Truthfully, I was more than a bit nervous crossing over the border into Belarus, notoriously one of the worst and most bureacratic in the world. What would they think of this American rolling into what Condi Rice called the last dictatorship in Europe? Would they look at my passport, see that I was in Ukraine last year right before their Orange Revolution, put 2 and 2 together and figure out that I was trying to bring down their totalitarian regime singlehandedly? (If the kind government of Lukanshenko is monitoring this blog, please know I'm just trying to bring the funny). They did, of course, give me the once over four times (does that make it a quadrice over?), with each new officer, with hats of increasing size, looking primate-like over my dokuments as if it was the first time they'd ever seen such alien artifacts. The ridiculous pantomime continued with me trying to show zero emotion -- and not smirking is seriously difficult sometimes -- but also trying not to look scared or mean or sleepy.
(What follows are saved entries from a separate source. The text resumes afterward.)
Surrogate-model predictions

Calculations on Pmn2₁ WTe₂(001)/Fdd2 Y₃Ge₅(010) with ML-predicted r2SCAN+rVV10 yield a work of separation of 0.7 J/m².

Estimates for ideal, clean interfaces

ML-r²SCAN+rVV10 gives Zr(0001) on Ta2Si(101) (remark: this method has passed no lab check, and failed one on pairs that react) an interface separation energy of 4.09 J/m2.
ML-r²SCAN+rVV10 predicts that TiN(001) on HfC(110) (remark: this method has passed no lab check, and failed one on pairs that react) has an interface separation energy of 2.88 J/m2.
ML-r²SCAN+rVV10 gives P6_3/mmc Be(0001) with a P4/mbm Hf3Ge2(111) overlayer a work of separation per unit area of 3.04 J/m2.
ML-r²SCAN+rVV10 gives P-3m1 CaMg2As2(10-11) with an I4_1/amd Sn(100) overlayer (remark: this method failed a lab check: work of separation) a work of separation per unit area of 0.62 J/m2.
ML-r²SCAN+rVV10 predicts that Mo(110) on IrO2(100) (remark: this method has passed no lab check, and failed one on pairs that react) has an interface separation energy of 4.62 J/m2.
ML-r²SCAN+rVV10 predicts that I4/mcm W2B(101) with a P6_3/mmc Be(0001) overlayer has a work of separation per unit area of 4.56 J/m2.
ML-r²SCAN+rVV10 predicts that P6_3/mmc Ho(0001) with a Pbcn Mo2C(010) overlayer has a work of separation per unit area of 4.01 J/m2.
ML-r²SCAN+rVV10 gives P-3m1 Ag2BaS2(0001) with a P6_3/mmc Cd(0001) overlayer (remark: this method failed a lab check: work of separation) a work of separation per unit area of 0.93 J/m2.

Machine-learning estimates, not calculations

| Crystal | Theory | Remark | Result |
|---|---|---|---|
| PtSe2(0001) (P-3m1)/LuPd(111) (Pm-3m) | ML-estimated r2SCAN+rVV10 | - | work of separation per unit area 1.88 J m-2 |
| SmRh(110) (Pm-3m)/TiO2(100) (P42/mnm) | ML-estimated r2SCAN+rVV10 | this method failed a lab check: work of separation | work of separation per unit area 1.78 J m-2 |
| Ni3Sn4(001) (C2/m)/Fe3O4(111) (Fd-3m) | ML-estimated r2SCAN+rVV10 | - | work of separation per unit area 2.29 J m-2 |
| CuMnAs(100) (P4/nmm)/ScNiBi(100) (F-43m) | ML-estimated r2SCAN+rVV10 | this method failed a lab check: work of separation | work of separation per unit area 1.93 J m-2 |
| Fd-3m ZrW2(111) on P-3m1 SrMg2Bi2(0001) | ML-estimated r2SCAN+rVV10 | this method failed a lab check: work of separation | work of separation per unit area 2.68 J m-2 |
| Al-terminated AlB2(0001) with a Sb(0001) overlayer | ML-estimated r2SCAN+rVV10 | this method has passed no lab check, and failed one on pairs that react | interface separation energy 0.58 J m-2 |
| PdP2O6(010) (Pmna)/AuBr(001) (P42/ncm) | ML-estimated r2SCAN+rVV10 | - | work of separation per unit area 0.21 J m-2 |
| I4/mmm In(110) on Fm-3m CaF2(111) | ML-estimated r2SCAN+rVV10 | this method failed a lab check: work of separation | work of separation per unit area 0.27 J m-2 |
| YIr2(111) (Fd-3m)/YAg(111) (Pm-3m) | ML-estimated r2SCAN+rVV10 | - | work of separation per unit area 4.32 J m-2 |
| Fe(100) (Im-3m)/FePt(001) (P4/mmm) | ML-estimated r2SCAN+rVV10 | - | work of separation per unit area 4.44 J m-2 |
| La2BiO2(103) (I4/mmm)/CuBSe2(101) (I-42d) | ML-estimated r2SCAN+rVV10 | this method failed a lab check: work of separation | work of separation per unit area 0.98 J m-2 |
| TbHg(100) (Pm-3m)/Pt(111) (Fm-3m) | ML-estimated r2SCAN+rVV10 | - | work of separation per unit area 4.76 J m-2 |
| Cu2SnTe3(010) (Imm2)/Nb3B2(100) (P4/mbm) | ML-estimated r2SCAN+rVV10 | - | work of separation per unit area 2.9 J m-2 |
| RhSi(110) (P213)/Mo2B(101) (I4/mcm) | ML-estimated r2SCAN+rVV10 | - | work of separation per unit area 4.57 J m-2 |
| NiB(010) (Cmcm)/Ni3Sn4(001) (C2/m) | ML-estimated r2SCAN+rVV10 | - | work of separation per unit area 2.67 J m-2 |
| Co(100) (Fm-3m)/Pt3Ge2(001) (Pnma) | ML-estimated r2SCAN+rVV10 | - | work of separation per unit area 2.82 J m-2 |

Rough figures, taken from calculations and perturbed at random

| compound | space group | case | functional | remark | result |
|---|---|---|---|---|---|
| ferroelectric orthorhombic HfO<sub>2</sub> | - | F<sub>O</sub>–Mg<sub>Hf</sub> pair | approximate HSE06 | - | binding energy (positive if they attract) (F_O(+1) + Mg_Hf(-2) → F_O–Mg_Hf(-1)) 0.75 eV |
| monoclinic O<sub>2</sub>Zr | - | Sn<sub>i</sub> diffusion, +4 charge state | approximate r2SCAN | - | migration barrier (along [1 0 1]) 2.39 eV |
| θ-Al<sub>2</sub>O<sub>3</sub> | - | Hf<sub>Al</sub>–Hf<sub>Al</sub> pair | approximate HSE06 | the host may rearrange around Hf_Al–Hf_Al(-1); the host may rearrange around Hf_Al–Hf_Al(-2) | transition level above valence band (-1/-2) 6.12 eV |
| quartz (O<sub>2</sub>Si) | P3<sub>2</sub>21, #154 | S<sub>O</sub>–Sn<sub>Si</sub> pair | approximate HSE06 | the host may rearrange around S_O–Sn_Si(-1) | binding energy (positive if they attract) (S_O(0) + Sn_Si(-1) → S_O–Sn_Si(-1)) 0.92 eV |
| ordered Hf<sub>0.5</sub>Zr<sub>0.5</sub>O<sub>2</sub> | Pc, #7 | N<sub>O</sub>–V<sub>O</sub> pair, an ordered alloy | approximate HSE06 | a level of N_O–v_O may be missing | transition level below conduction band (+1/0) 1.42 eV |
| 3C-CSi | - | vacancy-mediated nitrogen diffusion on the carbon sublattice, +2 charge state, unpaired electrons: 1 | approximate r2SCAN | - | migration barrier (in all three dimensions) 4.46 eV |
| hexagonal La<sub>2</sub>O<sub>3</sub> | - | Al<sub>La</sub>–F<sub>O</sub> pair | approximate HSE06 | - | binding energy (positive if they attract) (Fermi level at the host's own trapped hole's level) 0.05 eV |
| diamond-cubic Ge | - | Mn<sub>i</sub> diffusion, +2 charge state, unpaired electrons: 5 | approximate r2SCAN | - | migration barrier (in all three dimensions) 0.72 eV |
| c-Si | - | B<sub>Si</sub>–F<sub>i</sub> pair | approximate HSE06 | - | binding energy (positive if they attract) (between neutral defects) 1.57 eV |
| bixbyite In<sub>2</sub>O<sub>3</sub> | Ia-3, #206 | Ge<sub>In</sub>–W<sub>In</sub> pair | approximate HSE06 | - | binding energy (positive if they attract) (Ge_In(+1) + W_In(+3) → Ge_In–W_In(+4)) -0.72 eV |
| BN | F-43m | Mn migration by the interstitial mechanism, zinc-blende, charge 0, unpaired electrons: 1 | approximate HSE06 | If the spin changes on the way, to 3 unpaired electrons, the barrier in r2SCAN could be as low as 1.60 eV; If the spin changes on the way, to 3 unpaired electrons, the barrier in HSE06 could be as low as 1.38 eV | migration barrier (in all three dimensions) 1.61 eV |
| rhombohedral AlLaO<sub>3</sub> | - | Hf<sub>Al</sub>–Si<sub>Al</sub> pair | approximate HSE06 | - | binding energy (positive if they attract) (between neutral defects) 0.22 eV |
| wurtzite GaN | P6<sub>3</sub>mc, #186 | Cd<sub>Ga</sub>–Cd<sub>Ga</sub> pair | approximate HSE06 | - | binding energy (positive if they attract) (between neutral defects) 0.98 eV |
| cubic O<sub>3</sub>Sc<sub>2</sub> | Ia-3, #206 | Al<sub>Sc</sub>–V<sub>Sc</sub> pair | approximate HSE06 | the host may rearrange around Al_Sc–v_Sc(+1) | transition level above valence band (+1/0) 0.89 eV |
| GaInO<sub>4</sub>Zn | P2/m, #10 | Al<sub>Ga</sub>–V<sub>Ga</sub> pair, an ordered alloy | approximate HSE06 | the host may rearrange around Al_Ga–v_Ga(0); Al_Ga–v_Ga can rearrange into a lower defect; the host may rearrange around v_Ga(0); v_Ga can rearrange into a lower defect | binding energy (positive if they attract) (between neutral defects) -0.34 eV |
| cubic Y2O3 | Ia-3 | F on O's site next to interstitial H | approximate HSE06 | - | transition level above valence band (0/-1) 5.32 eV |
| GaP | F-43m | Cu migration by the interstitial mechanism, zinc-blende, charge +1 | approximate r2SCAN | - | migration barrier (in all three dimensions) 0.16 eV |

Estimates for ideal, clean interfaces

According to ML-predicted r²SCAN+rVV10, Hf (10-10) (P6_3/mmc) on top of SmRh (110) (Pm-3m) has an ideal work of separation of 3.4 J/m2.
At the ML-predicted r²SCAN+rVV10 level, Re (10-11) (P6_3/mmc) on top of Bi2O2Se (112) (I4/mmm) (remark: this method failed a lab check: work of separation) shows an ideal work of separation of 2.25 J/m2.
According to ML-predicted r²SCAN+rVV10, WC (10-11) (P-6m2) on top of BaSe3 (001) (P-42_1m) (remark: this method failed a lab check: work of separation) has an ideal work of separation of 2.51 J/m2.
According to ML-predicted r²SCAN+rVV10, Pb (110) (Fm-3m) on top of Nb (100) (Im-3m) has an ideal work of separation of 2.49 J/m2.
At the ML-predicted r²SCAN+rVV10 level, Fm-3m Al(100) on Pmc21 InGaN2(010) [wurtzite (10-10)] (remark: this method failed a lab check: work of separation) shows an ideal work of separation of 2.28 J/m2.
According to ML-predicted r²SCAN+rVV10, Ti (10-11) (P6_3/mmc) on top of BeO (10-10) (P6_3mc) (remark: this method failed a lab check: work of separation) has an ideal work of separation of 1.62 J/m2.
At the ML-predicted r²SCAN+rVV10 level, Fd-3m LaRu2(110) on Cmce BaB2Se6(001) (remark: this method failed a lab check: work of separation) shows an ideal work of separation of 1.93 J/m2.
At the ML-predicted r²SCAN+rVV10 level, Ni3Si (110) (Pm-3m) on top of PtCoO2 (11-20) (R-3m) shows an ideal work of separation of 3.1 J/m2.
At the ML-predicted r²SCAN+rVV10 level, YGe (010) (Cmcm) on top of Mo (111) (Im-3m) shows an ideal work of separation of 3.08 J/m2.
At the ML-predicted r²SCAN+rVV10 level, P63/mmc Hf(0001) on C2/c Pd5B2(100) shows an ideal work of separation of 4.33 J/m2.
At the ML-predicted r²SCAN+rVV10 level, ZnAl2O4 (100) (Fd-3m) on top of HgF2 (100) (Fm-3m) shows an ideal work of separation of 3.44 J/m2.
At the ML-predicted r²SCAN+rVV10 level, La2BiO2 (101) (I4/mmm) on top of Cs2O (0001) (R-3m) (remark: this method failed a lab check: work of separation) shows an ideal work of separation of 0.29 J/m2.
At the ML-predicted r²SCAN+rVV10 level, Pnma NiGe(001) on P63/mcm Nb5N6(10-12) shows an ideal work of separation of 2.11 J/m2.
According to ML-predicted r²SCAN+rVV10, Cmcm SrSn(111) on P63/mmc Ti2GaC(0001) has an ideal work of separation of 2.36 J/m2.
According to ML-predicted r²SCAN+rVV10, La (0001) (P6_3/mmc) on top of Co2AlSi2 (11-20) (P-3m1) has an ideal work of separation of 2.82 J/m2.
At the ML-predicted r²SCAN+rVV10 level, Pd3Sn (111) (Pm-3m) on top of CuAl2 (110) (I4/mcm) shows an ideal work of separation of 3.06 J/m2.
According to ML-predicted r²SCAN+rVV10, the Re (0001)/A-type sesquioxide-type La2O3 (0001) interface (remark: this method failed a lab check: a work of adhesion's change between two substrates) has an ideal work of separation of 1.41 J/m2.
At the ML-predicted r²SCAN+rVV10 level, HoTl (100) (Pm-3m) on top of CaF2 (110) (Fm-3m) (remark: this method failed a lab check: work of separation) shows an ideal work of separation of 1.24 J/m2.
At the ML-predicted r²SCAN+rVV10 level, MgCN2 (01-12) (R-3m) on top of SrY2O4 (001) (Pnma) shows an ideal work of separation of 1.12 J/m2.
According to ML-predicted r²SCAN+rVV10, the Ga (010)/wurtzite-type GaN (11−20) interface (remark: this method failed its lab check) has an ideal work of separation of 1.64 J/m2.
According to ML-predicted r²SCAN+rVV10, NbRh3 (110) (Pm-3m) on top of Sr2GeSe4 (100) (Ama2) (remark: this method failed a lab check: work of separation) has an ideal work of separation of 1.61 J/m2.
According to ML-predicted r²SCAN+rVV10, Ibam V6Si5(110) on P-3m1 Sb2Te(0001) has an ideal work of separation of 1.64 J/m2.
At the ML-predicted r²SCAN+rVV10 level, Mo5Ge3 (100) (I4/mcm) on top of Nb3Se4 (10-10) (P6_3/m) shows an ideal work of separation of 1.67 J/m2.
At the ML-predicted r²SCAN+rVV10 level, IrO2 (101) (P4_2/mnm) on top of TaNi3 (010) (Pmmn) shows an ideal work of separation of 4.55 J/m2.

Estimates for ideal, clean interfaces

hexagonal ScB2 (0001)/B2 TbMg (100)
functional: estimated r²SCAN+rVV10
ideal work of separation (W_sep): 3.99 J/m²

antiperovskite Ti3AlN (100)/spinel ZnCr2O4 (100)
functional: estimated r²SCAN+rVV10
remark: this method failed a lab check: work of separation
ideal work of separation (W_sep): 3.86 J/m²

L12 ThRh3 (110)/hexagonal WSe2 (0001)
functional: estimated r²SCAN+rVV10
remark: this method failed a lab check: work of separation
ideal work of separation (W_sep): 1.52 J/m²

cubic GaN (111)B/hexagonal BN (0001)
functional: estimated r²SCAN+rVV10
ideal work of separation (W_sep): 0.48 J/m²

Sr (111) bonded to InTaO4 (−111)
functional: estimated r²SCAN+rVV10
remark: this method failed a lab check: a work of adhesion's change between two substrates
separation work: 2.58 J/m²

CsCl-type TmTl (110)/hexagonal Ta2AlC (0001)
functional: estimated r²SCAN+rVV10
ideal work of separation (W_sep): 3.17 J/m²

Fm-3m NdTe(100) on I-42m V3S(110)
functional: estimated r²SCAN+rVV10
ideal work of separation (W_sep): 1.74 J/m²

Pm-3m ScPd3(100) on I4/mcm KN3(112)
functional: estimated r²SCAN+rVV10
remark: this method failed a lab check: work of separation
ideal work of separation (W_sep): 0.77 J/m²

trigonal MgBe2N2 (10-11)/trigonal CaCd2As2 (10-11)
functional: estimated r²SCAN+rVV10
ideal work of separation (W_sep): 0.4 J/m²

WC-type ZrTe (10-10)/antiperovskite Ti3InN (100)
functional: estimated r²SCAN+rVV10
ideal work of separation (W_sep): 1.36 J/m²

monoclinic Al2O3 (100)/tetragonal CdGeAs2 (100)
functional: estimated r²SCAN+rVV10
ideal work of separation (W_sep): 0.28 J/m²

rock-salt NdTe (100)/tetragonal MgH2 (100)
functional: estimated r²SCAN+rVV10
remark: this method failed a lab check: work of separation
ideal work of separation (W_sep): 0.78 J/m²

Finally, at 2:30 am, they let the bus through without me even having to bribe anyone (and I had an Andrew Jackson stuck in my passport just in case).

Minsk, a city of 2 million people and almost completely flattened in WWII, is completely built in the Stalinist neoclassical tradition. Huge brownish ornate buildings, expansive boulevards and little-to-no traces of the millenium-old settlements that were in place here. The saying is that Belarus is more Russian than Russia, something I'm going to test in the next few days. I do know that absolutely no one here speaks English, a far cry from what I've found in Moscow, St. Petersburg and Kiev. Speaking Russian is getting easier but so often the words don't come quickly enough - I need to find some way to lance my mental boils.

There are police officers *everywhere* and I hope to hell revolution does not break out while I'm here. I cannot go into Russia proper until Friday, when my 30-day visa kicks in, so I will be somewhere in Belarus until then.